Measuring beer colour: Lovibond, SRM and EBC

Colour is one of the first things you notice in a beer. But how do you measure it in a consistent way? Over the years, brewers and maltsters have developed different systems for measuring beer colour. The three most common are Lovibond (°L), Standard Reference Method (SRM) and European Brewery Convention (EBC).


Lovibond

The Lovibond scale: the beginning

The story starts in the late 19th century. Joseph Williams Lovibond, an English brewer, wanted a more precise way of measuring beer colour than simple visual comparison. In 1885 he created the Lovibond Tintometer, an optical device that compared a beer sample against coloured glass slides.

The brewer adjusted the slides until the colours matched, and the result gave the beer’s colour in degrees Lovibond (°L). This was a breakthrough, but it relied heavily on eyesight and the quality of the glass standards. Still, it set the stage for future methods of measuring beer colour.

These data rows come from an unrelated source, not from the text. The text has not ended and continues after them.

RPA@r2SCAN predicts that RbAgC2 (space group P4/mmm) has an E_f of 0.3 eV per atom.

LDA predicts that Zn2AgKF6 (space group P4/mmm) (remark: doubtful: it includes the strain energy of another functional's geometry) has an E_f of -2.3 eV per atom.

Calculated properties

Q: What does PBE0-D3(BJ)//ωB97X-D3(BJ) give for the gas-phase dissociation MoCp2(NH2)2 → MoCp(NH2)2 + Cp (remark: not checked against measurements; a ground state's spin is unsure)?
A: The bond dissociation energy at 0 K is 2.25 eV.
Simulation summary

| crystal | space group | case | functional | remark | formation energy [eV] |
|---|---|---|---|---|---|
| wurtzite CdTe | P63mc | neutral H interstitial, 36-atom cell, Te-rich | PBE+D3(BJ) | doubtful: it includes the strain energy of another functional's geometry | 1.84 |
| Hf₂Zr₂CN₂ | R3m | neutral hafnium vacancy (V_Hf) (6-fold site), 28-atom cell, chemical potentials of the pure elements | rSCAN | doubtful: it includes the strain energy of another functional's geometry | 5.44 |
| spinel MnIn₂O₄ | - | neutral manganese-on-indium antisite (Mn_In), 28-atom cell, chemical potentials of the pure elements | DFT (PBEsol) | doubtful | 0.30 |
| In2NAs | R3m | neutral As vacancy, 28-atom cell, from the pure elements | DFT (PBE) | - | -0.04 |
| Al4PSbAs2 | I-4 | neutral As vacancy (site 1 of 2), 32-atom cell, from the pure elements | r2SCAN meta-GGA | - | 4.32 |
| GeC | Imm2 | neutral germanium vacancy (V_Ge) (site 2 of 3), Ge-rich limit, 30-atom supercell | DFT (PBE) | - | 0.64 |
| InAl3O6 | Cm | neutral O vacancy (next to 3 Al), 30-atom cell, from the pure elements | RPBE | doubtful: it includes the strain energy of another functional's geometry | 6.18 |
| Zr3Hg | Pm-3n | neutral N interstitial, 32-atom cell, Hg-rich | DFT (PBE) | doubtful: it includes the strain energy of another functional's geometry | -1.67 |
| ordered Ge₀.₇₅Si₀.₂₅ | Cm | neutral silicon vacancy (V_Si) (site 3 of 3), Si-rich limit, 36-atom supercell | MACE-MPA-0 (machine-learned potential) | - | 2.11 |
| ordered Sn₀.₅Ge₀.₅O₂ | Pmn2₁ | neutral oxygen vacancy (V_O) (next to 3 Sn), 24-atom cell, chemical potentials of the pure elements | DFT (PBEsol) | - | 3.94 |
| InAlO₃ | P6₃/mmc | neutral interstitial fluorine atom (Fᵢ), 30-atom cell, chemical potentials of the pure elements | DFT-LDA | doubtful: it includes the strain energy of another functional's geometry | -1.21 |
| Ge₆Si₅C | P3m1 | neutral germanium-on-silicon antisite (Ge_Si) (site 5 of 5), 36-atom cell, chemical potentials of the pure elements | PET-OMAD-S (machine-learned potential) | - | 0.04 |
| TiNiSi₄ | R3̄m | neutral silicon-on-titanium antisite (Si_Ti), 24-atom cell, chemical potentials of the pure elements | LAK | doubtful: it includes the strain energy of another functional's geometry | 3.97 |
| ordered Sn₀.₀₆₂₅Ge₀.₀₆₂₅Si₀.₈₇₅ | P4̄2m | neutral tin interstitial (Snᵢ), 32-atom cell, chemical potentials of the pure elements | RPBE | doubtful: it includes the strain energy of another functional's geometry | 4.43 |
| Cd2Zn2S3Se | P3m1 | neutral Se vacancy (next to 4 Cd), 48-atom cell, from the pure elements | r2SCAN+D4 | - | 2.13 |
| TaMoS2Se2 | P3m1 | neutral Se vacancy (next to 3 Ta), 24-atom cell, from the pure elements | SevenNet-l3i5 (machine-learned potential) | doubtful: it includes the strain energy of another functional's geometry | 1.76 |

Calculated properties

formula, symmetry, system, theory, longitudinal sound speed in the polycrystalline material [km/s], isotropic aggregate V_S [km/s], θ_D from the mean sound velocity [K], experiment
LuTl3, "Pm-3m, No. 221", -, PBEsol, 2.456, 1.133, 129.9, -
ordered Na0.5Li1.5Te, "Pn-3m, No. 224", -, PBEsol, 3.619, 2.033, 229.9, -
Li2CN2, "I4/mmm, No. 139", +3% biaxial strain in the (001) plane, PBEsol, 6.608, 3.162, 461.1, -
zinc-blende GaSb, -, at 2 GPa, PET-OMAD-S (machine-learned potential), 3.991, 2.126, 234.4, "GaSb (F-43m) at ambient pressure: longitudinal speed of sound = 4.3 km/s, transverse speed of sound = 2.52 km/s; GaSb (sphalerite, F-43m) at ambient pressure: Debye temperature = 267 K (298 K)"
Calculated properties

Compound; Symmetry; Theory; Result
barium strontium tungsten oxide Ba2SrWO6; R-3; hybrid DFT (HSE06); "theoretical minimum direct band gap 4.51 eV; crystal density 6.76 g/cc; energy above the convex hull of competing phases -36 meV/atom"
Sr8Sb4OF2; I4/mmm; hybrid DFT (HSE06); theoretical minimum direct band gap 1.54 eV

LaSe₆Y₃ (P2₁/m) was studied in HSE, where its calculated least direct gap equals 1.42 eV and its calculated band gap with spin-orbit coupling equals 1.36 eV.
Ag₂AlSc₄Zn (R3̄m) was studied in r²SCAN, where its nearest neighbours (Sc–Zn) equals 2.88 Å, its nearest neighbours (Sc–Ag) equals 2.90 Å and its nearest neighbours (Sc–Al) equals 2.96 Å.
BaO₂Rh (Cmcm) was studied in r²SCAN, where its formation energy equals -1.89 eV/atom.
Cu(BF4)2 (C2/m) was studied in r2SCAN+rVV10, where its formation energy equals -2.68 eV/atom.
Within r2SCAN+rVV10, CaB5O8(OH)·H2O (P21/c) is found to have an elastic constant (C46) of 9.8 GPa.
Within r²SCAN, F₆GeLiNa (P312) is found to have a formation energy of -2.95 eV/atom.
Fe₄RuV₅ (P4/mmm) was studied in r²SCAN, where its interband ε2 (3 eV) equals 26 and its interband ε2 (5 eV) equals 9.7.
Within r2SCAN+U+rVV10, Cl₆FePd (C2/c) is found to have a mean electron effective mass of 15.00 m_e.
According to GGA-PBE, NbYO4 (space group Cmmm) has a hole effective mass (harmonic mean over directions) of 2.369 mₑ, an isotropic shear modulus μ (Hill approximation) of 76.03 GPa, an isotropic Young's modulus in the Voigt–Reuss–Hill (VRH) scheme of 198.2 GPa, a Poisson's ratio (Voigt–Reuss–Hill average) of 0.303 and a longitudinal wave velocity of the polycrystalline aggregate of 7.303 km/s.
According to LAK, TiHfSn2O6 (space group Amm2) (+1.2% uniaxial strain parallel to [001]) has a hole effective mass (harmonic mean over directions) of 0.529 mₑ.
According to rVV10, Sn5Ge3O8 (space group Cm) has a hole effective mass (harmonic mean over directions) of 1.914 mₑ.
According to GGA-PBE, Zn6SSe5 (space group Cm) has a hole effective mass (harmonic mean over directions) of 0.291 mₑ.
According to GGA-PBE, Sn2MgCdO6 (space group R3) (biaxially strained by +1.2% in the (11-20) plane) has a hole effective mass (harmonic mean over directions) of 2.378 mₑ, an E(ε) − E(0) of 2.379 meV per atom and an avg. in-plane stress (+ = tension) of 2.480 GPa.
At the GGA-PBEsol level, TiSn2Pb3O9 (space group Pm) (+1.6% (001) biaxial strain, out-of-plane dimension fixed) (remark: doubtful) shows a hole effective mass (harmonic mean over directions) of 0.927 mₑ.
At the GGA-PBEsol level, MgSiO3 (space group C2/m) (+3% biaxial strain in the (001) plane) shows a hole effective mass (harmonic mean over directions) of 2.788 mₑ, an E(ε) − E(0) of 15.14 meV per atom and an avg. in-plane stress (+ = tension) of 7.838 GPa.
At the DFT-LDA level, TiSiO4 (space group Cmmm) (+1% biaxial strain in the (001) plane, other dimensions held) shows a hole effective mass (harmonic mean over directions) of 1.794 mₑ, an E(ε) − E(0) of 3.213 meV per atom and an avg. in-plane stress (+ = tension) of 5.625 GPa.
At the PW91 level, Li2NaF3 (space group Immm) shows a hole effective mass (harmonic mean over directions) of 2.309 mₑ.
According to GGA-PBEsol, Mg4GeSiO8 (space group P3m1) (+2.25% (10-10) biaxial strain, out-of-plane dimension fixed) has a hole effective mass (harmonic mean over directions) of 3.760 mₑ and an avg. in-plane stress (+ = tension) of 6.348 GPa.
According to optB86b-vdW, SnSi3O8 (space group R3m) has a hole effective mass (harmonic mean over directions) of 2.198 mₑ.
According to r²SCAN+D4, SrBaF2Cl2 (space group Imma) (+1% uniaxial strain parallel to [010]) has a hole effective mass (harmonic mean over directions) of 1.605 mₑ.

PBE+D3(BJ) run on BaMg2Bi2 in P-3m1, +1.5% equibiaxial strain in (0001) finished: volume = 34.0 Å³ per atom; vs measured: unstrained BaMg2Bi2 (P-3m1): volume = 33.63 Å³/atom (diffraction)
r2SCAN+D3(BJ) run on LiBeAs in P4/nmm, +0.75% biaxial strain in the (110) plane (remark: doubtful: the cell isn't fully relaxed) finished: volume = 14.1 Å³ per atom; vs measured: unstrained LiBeAs (P4/nmm): volume = 14.57 Å³/atom (diffraction)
Simulation summary

At the r2SCAN+D3(BJ) level, NbMoReWS8 (space group Pmm2) (-1% biaxial strain in the (010) plane) shows a lattice parameter a of 3.204 Å, a b lattice parameter of 11.98 Å, a unit-cell parameter c of 5.492 Å, a density of 6.420 g/cc, a mean nearest-neighbour distance of 2.396 Å and a shortest W nearest-neighbour distance of 2.406 Å.
At the PBE level, K4SbTaO6 (space group P3, No. 143) shows a wavenumber of the lowest-lying optical phonon at the Brillouin zone centre (negative if imaginary) of 57.61 cm-1.
At the PBE level, MnCo7 (space group Cmm2, No. 35) (ε_[100] = +3%, uniaxial) shows a magnetization M of 1.7 μB per atom.
According to GFN1-xTB (tight binding), SnSi9 (space group R3m, No. 160) has a V/N of 23 A^3/atom.
According to PBE, PdSb (space group P63/mmc, No. 194) (wurtzite starting geometry) has an average DOS within approximately ±0.2 eV of the Fermi level of 0.690 states/eV per atom and a relative energy E_rel (reference: P63/mmc structure) of 260.7 meV per atom.
At the LDA level, RbOH (space group P21/m, No. 11) shows a directionally averaged hole effective mass (harmonic mean) of 1.624 m_0.
According to r2SCAN, Na3PaF8 (space group I4/mmm, No. 139) (ε_[001] = +2.4%, uniaxial) has a wavenumber of the lowest-lying optical phonon at the Brillouin zone centre (negative if imaginary) of 44.87 cm-1, an ε∞ (isotropic average) of 2.176, a directionally averaged long-wavelength refractive index of 1.475 and a Δn (ne − no) of -0.009.
According to GFN1-xTB (tight binding), HfZr3S8 (space group P1, No. 1) (ε_[100] = -2.4%, uniaxial) has a computed VBM–CBM gap of 0.7 eV.
At the PET-OMat-S (machine-learned potential) level, Ba2SnTiO6 (space group P4/mmm) (+1.5% biaxial strain in the (001) plane) (remark: without LO-TO splitting) shows a maximum zone-center phonon frequency (no LO-TO splitting) of 660 cm-1.
According to SevenNet-l3i5 (machine-learned potential), Y3TaO7 (space group Cmmm, No. 65) has a VRH shear modulus G of 83.66 GPa, a Young's modulus (Voigt–Reuss–Hill average) of 213.2 GPa, a νH of 0.274, a speed of sound (longitudinal, polycrystalline) of 6.633 km/s, a polycrystalline shear wave velocity of 3.701 km/s and a θD from the mean sound velocity of 511.1 K.
According to PBE, In2NS (space group R-3m, No. 166) has a ΔEf of 0.1 eV per atom.
At the PBE level, SnO2 (space group P6222, No. 180) (remark: doubtful) shows a directionally averaged hole effective mass (harmonic mean) of 6.354 m_0.
According to PBE, In2AlBZrO6 (space group R3m, No. 160) has a density of 4.492 g/cc, a mean nearest-neighbour distance of 1.822 Å, a lattice parameter a of 5.644 Å, a unit-cell parameter c of 18.28 Å and a mean radius of the first coordination shell around the indium site of 3.221 Å.
According to r2SCAN+rVV10, a sheet of Li3Ga2FeS6 (remark: not the ground state) has a highest spin magnetic moment among all atomic sites of 3.630 Bohr magnetons.
According to MACE-MPA-0 (machine-learned potential), NiCo2Ge2 (space group P3m1, No. 156) has a V/N of 13 A^3/atom.
According to MEAM (force field), C5Si7 (space group P3m1, No. 156) (under 3 GPa) has a V/N of 12 A^3/atom.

DFT results

r²SCAN+D4 run on B2BaSe5Sr [P1] (remark: doubtful) finished: mean electron mass = 1.54 m_e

| Formula | Space group | Case | Method | Remark | Result | observed |
|---|---|---|---|---|---|---|
| Ta3In2Se6 | R32 | - | hybrid DFT (HSE06) | doubtful: this method may have relaxed the cell to another structure than the given one | DOS within ~0.4 eV of E$_{F}$ 0.255 states/eV per atom | - |
| Ga7NP3As3 | R3m | at 4.5 GPa | MACE-MPA-0 (machine-learned potential) | - | V/N 19.7 A^3/atom | - |
| C2 Co1 Fe1 Ni4 Zn2 | I4/mmm, No. 139 | - | DFT (PBEsol) | - | DOS within ~0.2 eV of E$_{F}$ 0.542 states/eV per atom; shear modulus (VRH average) 100.3 GPa; Young's modulus (Voigt–Reuss–Hill average) 263.1 GPa; second-order elastic constant C$_{11}$ 325.6 GPa; second-order elastic constant C$_{12}$ 227.9 GPa; second-order elastic constant C$_{13}$ 123.5 GPa | - |
| BaFeSbO6 | P312 | no spin | DFT (r2SCAN) | - | E − E$_{FM}$ (reference started ferromagnetic) 1727 meV per Fe atom | - |
| Ag3GeS4 | Pmn21 | +2% uniaxial strain along [001] | DFT (PBEsol) | - | DOS within ~0.4 eV of E$_{F}$ 0.549 states/eV per atom; ΔE vs. the undeformed cell 1.821 meV atom⁻¹; uniaxial stress σ (positive in tension) 1.410 GPa | - |
| Al4 Nb2 Nd1 | I4/mmm, No. 139 | - | PBEsol+DMFT | 4f levels left out | calculated band-gap energy 0.00 eV | - |
| C$_{9}$H$_{5}$N | P$\bar{1}$, No. 2 | at 0.5 GPa | r2SCAN+D3(BJ) | - | V/N 10.4 A^3/atom | C9H5N (P-1) at ambient pressure: volume = 11.28 Å³/atom (120 K, diffraction) |
| CaInSn | P63/mmc | at 2 GPa | HISS | - | V/N 25.7 A^3/atom | - |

Standard Reference Method: the American standard

By the mid-20th century, brewing science sought more objectivity. In 1950 the American Society of Brewing Chemists (ASBC) introduced the Standard Reference Method (SRM). Instead of glass slides, SRM used a spectrophotometer to measure how much light (at 430 nm) passes through a beer sample.

This approach made measuring beer colour more consistent and reproducible. SRM became the standard in North America, aligning roughly with Lovibond for pale beers but diverging at higher intensities.


EBC

European Brewery Convention: the continental approach

In Europe, brewers developed their own standard through the European Brewery Convention (EBC), founded in 1946. Like SRM, it uses spectrophotometry at 430 nm, but with a slightly different sample thickness.

Because of this, EBC values are about 1.97 times higher than SRM values. A beer at 10 SRM, for example, would be around 20 EBC. For European brewers, this became the most widely accepted way of measuring beer colour.


Why we use EBC at The Swaen

At The Swaen, we describe our malts in EBC values, for good reasons:

  • European standard: As a Dutch malthouse serving brewers worldwide, EBC is the shared language across Europe.
  • Precision: EBC relies on spectrophotometric methods, ensuring accuracy and consistency in measuring beer colour.
  • Clarity for brewers: Since most European craft and large breweries use EBC, it prevents confusion when designing recipes.

A shared goal: consistency in brewing

Though they differ in origin and scale, Lovibond, SRM and EBC all aim at the same goal: making measuring beer colour reliable and repeatable. Whether you see °L in a historical text, SRM in an American recipe, or EBC on a bag of malt from The Swaen, the principle is the same – science helping brewers create consistent beers.

If you come across a recipe or malt spec sheet that uses a different scale, there’s no need to guess. Tools like the Beer & Brewing colour calculator
let you quickly convert between Lovibond, SRM and EBC. That way, measuring beer colour stays clear and consistent, no matter which system you start with.